Consider the following: You have an S3 bucket where users upload data. Sometimes other users have to download the data but it's sensitive information. So, like a smart engineer you have the policy set to private and you'll generate a pre-signed URL to ensure that it's only accessible for a few minutes while the user downloads it.

A week, month, or even year later there are reports that your org has leaked sensitive data from that bucket for anyone to download. You now have the chance to get to know your org's legal team quite well.

Is this scenario plausible? Are the objects only available for the time frame you specify? What can you do to mitigate this risk?


What are Pre-Signed S3 URLs?

Pre-signed URLs are a pretty cool feature from the S3 team. The concept is simple.

For downloads, you have a private object you want to grant access to, you generate a special URL that allows access to the object for a set amount of time.

Sequence diagram showing the flow of S3 pre-signed URL access: The user requests access to an S3 object from the server, the server generates a pre-signed URL, returns it to the user, and the user uses the pre-signed URL to access the object directly from S3, which then returns the object data to the user.
Basic sequence diagram for creating a pre-signed URL for downloading an object.

For uploads, you can specify the bucket and object name and create a URL that can be used in a PUT request to upload an object to that bucket.

The user uploading or downloading the object doesn't require any special permissions or roles to transfer the object and removes the need for complicated object resource policies that are likely to have errors in it.

For the sake of the rest of this write-up, I'll be talking about pre-signed URLs for downloading objects.

How to Generate Your Own Pre-Signed URL

You can generate a pre-signed URL a few ways. You can even create one in the S3 console. All you do is select the object, click "Actions", and then click "Share with pre-signed URL"

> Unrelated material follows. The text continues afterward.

Within ML-r2SCAN, a (101)-oriented surface of orthorhombic TiO2 (Pnma) is found to have a surface energy of 0.66 J/m2.
Within ML-r2SCAN, the (110) surface of Ta2Hf3 (I4/mmm) is found to have a surface energy of 2.04 J/m2.
A (021)-oriented surface of monoclinic In5Te6 (C2/m) was studied in ML-r2SCAN+rVV10, where its surface energy equals 0.42 J/m2.
A (114)-oriented surface of tetragonal Ru4NbTi3 (I4/mmm) was studied in ML-r2SCAN, where its surface energy equals 2.57 J/m2.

Screenshot of the Amazon S3 web console showing a private bucket named "888558876301-private-bucket" with one object, "private.html," selected. The "Actions" dropdown menu is open, highlighting the option "Share with a presigned URL."
Quick and easy way to generate pre-signed URLs

Generating through an SDK is just as simple. As an example, in the Ruby SDK:

require 'aws-sdk-s3'

s3_client = Aws::S3::Client.new(region: ENV['AWS_REGION'])
presigner = Aws::S3::Presigner.new(client: s3_client)

url = presigner.presigned_url(
  :get_object,
  bucket: '888558876301-private-bucket',
  key: 'private.html',
  expires_in: 900
)

puts url

Pretty much the simplest implementation of pre-signed URL creation.

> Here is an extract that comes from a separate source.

Neural-network predictions for real and hypothetical materials:

1. CdNiPtO4 (P63/mmc): ML-DFT-HSE06 electronic polarisability 12.0 Å³ per formula unit
2. Pr₃Pd₂AgIn₃ (P6̄2m, hexagonal): ML-DFT-r2SCAN plasma frequency along the direction where it is lowest 2.57 eV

The snippet above will print out your pre-signed URL: an obscenely long URL with multiple query strings such as X-Amz-Security-Token, X-Amz-Credential, and X-Amz-Algorithm to name a few.

After you generate your pre-signed URL, the clock begins ticking. In this case, the link is valid for 900 seconds or 15 minutes.

The Risk: Unintended Exposure

So, in the opening scenario you have an app generating these URLs and distributing them. Maybe the user knows it's a pre-signed URL, maybe not.

The Wayback Machine can archive single pages on request. However it's been observed that when a domain has been submitted for archiving enough times, Archive.org may crawl it automatically. You may also experience crawling due to site popularity or inclusion on lists such as the Alexa Top 1M list.

So if the Wayback Machine happens to archive your pre-signed URL before it expires, perhaps because you chose a long expiry time or just bad luck, you may end up in a scenario such as the below.

Screenshot showing a split view: on the left, a welcome message for the S3 bucket "8885588" with the current date and time; on the right, an XML error message from Amazon S3 indicating "AccessDenied" due to an expired pre-signed URL, including details like expiration time and server time.
The pre-signed URL before and after expiration
Screenshot of a Wayback Machine archive page displaying a captured S3 bucket welcome message for "888558876301-private-bucket," showing the current date and time, and a link to a blog post about S3 pre-signed URLs and web archiving.
The pre-signed URL on Wayback Machine

These screenshots show the original link and the expired request. You can still check this out here. The Then the next screenshot is what Wayback Machine has for the URL, which you can also check here.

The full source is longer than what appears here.